Imagine this table:
id col1 col2 col3 col4
1 A A C
2 B B B
3 D D
I would like to add a column that tells me if all not-null values of the row match.
So the ideal output is:
id col1 col2 col3 col4 is_a_match
1 A A C FALSE
2 B B B TRUE
3 D D TRUE
I have tried:
select *,
case
when col1 = col2
and col2 = col3
and col3 = col4
then 'TRUE'
else 'FALSE'
end as is_a_match
from my_table
But would return false
for all due to the null values.
What is the best way to achieve the output above?
CodePudding user response:
You could transform the columns to rows, the count the distinct values. That will automatically ignore NULL values:
select t.*,
(select count(distinct x.col)
from (
values (t.col1),
(t.col2),
(t.col3),
(t.col4)
) as x(col)
where x.col is not null) = 1 as is_a_match
from the_table t
If you don't want to list all columns manually, you can use some JSON magic to turn the columns to rows in order to count the distinct values:
select t.*,
(select count(distinct x.val)
from jsonb_each_text(to_jsonb(t) - 'id') as x(col, val)

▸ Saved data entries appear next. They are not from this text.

Surrogate-model predictions for real and hypothetical materials (not first-principles results)

Crystal	Symmetry	System	Method	κ_lat without phonon-isotope scattering [W/(m·K)]
indium aluminum antimonide (InAl₄Sb₅)	Imm2	T/K = 300	ML-r2SCAN+rVV10	19.7
calcium tantalum osmium oxide (Ca₂TaOsO₆)	P2₁/c	T/K = 300	ML-r2SCAN+U	5.8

Predictions of a model fitted to DFT for real and hypothetical materials (not calculations)

NaLi3V4O12 (C2, monoclinic) | ML-DFT (r2SCAN) | optical dielectric constant calculated with r2SCAN: 3.36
Surrogate-model predictions for possibly hypothetical materials (not calculations).

We ran ML-r2SCAN+rVV10 on Zn2O(CN2) (space group P3m1) and found that its energy difference between the first and second conduction bands is 2.28 eV. We ran ML-DFT (r2SCAN) on MgZrHgB3 (space group P-3m1) and found that its Poisson's ratio is 0.256.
## RuP₂As₇ (No. 43)
ML-r²SCAN+U and HSE06 results
largest thickness coupling k2: 0.37 %

## Si₁₇C₁₈ (No. 146)
ML-DFT-r2SCAN results
largest thickness coupling k2: 0.03 %

## MgSi5P2 (P-4m2)
ML-r²SCAN+rVV10 and r²SCAN results
largest thickness coupling k2: 0.07 %

## Ag3Ga3GeSe8 (P-4)
ML-r²SCAN+rVV10 and r²SCAN results
largest thickness coupling k2: 0.56 %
A fitted model's guesses.

Calculations on orthorhombic Rb₂NaScO₃ [Cmme] with ML-DFT-r2SCAN yield a distance to the next valence band of 0.005 eV.

Calculations on tetragonal CsKLi₂Se₂ [P4mm] with ML-DFT-r2SCAN yield a distance to the next valence band of 0.001 eV.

where x.val is not null) = 1
from the_table t
CodePudding user response:
If the number of columns is variable, flipping into and out of jsonb could save you some cutting and pasting:
with pivots as (
select d.id, c.k, c.v
from de_data d
cross join lateral jsonb_each_text(to_jsonb(d)) as c(k,v)
where c.k != 'id'
and c.v is not null
), match_check as (
select id, count(distinct v) = 1 as is_a_match
from pivots
group by id
)
select d.*, mc.is_a_match
from de_data d
left join match_check mc on mc.id = d.id;
db<>fiddle here
CodePudding user response:
Simple boolean logic - looks a bit awkward, but I bet it's the fastest way:
SELECT *
, COALESCE(NOT (col1 <> col2 OR col1 <> col3 OR col1 <> col4
OR col2 <> col3 OR col2 <> col4
OR col3 <> col4), true) AS is_a_match
FROM tbl;
Any non-null, non-equal pair makes the core expression true
. Invert with NOT
, default to true with COALESCE
.
Or closer to your original attempt, which wasn't far off:
SELECT *
, CASE WHEN (col1 <> col2 OR col1 <> col3 OR col1 <> col4
OR col2 <> col3 OR col2 <> col4
OR col3 <> col4)
THEN false
ELSE true END is_a_match
FROM tbl;
db<>fiddle here
Either way, the point is to invert the logic: To ignore comparison to NULL values, look for mismatches (which is only true
for two not-null values), not for matches.
The code bloats with more columns. But for a hand full of columns, walking through all pairs is fastest.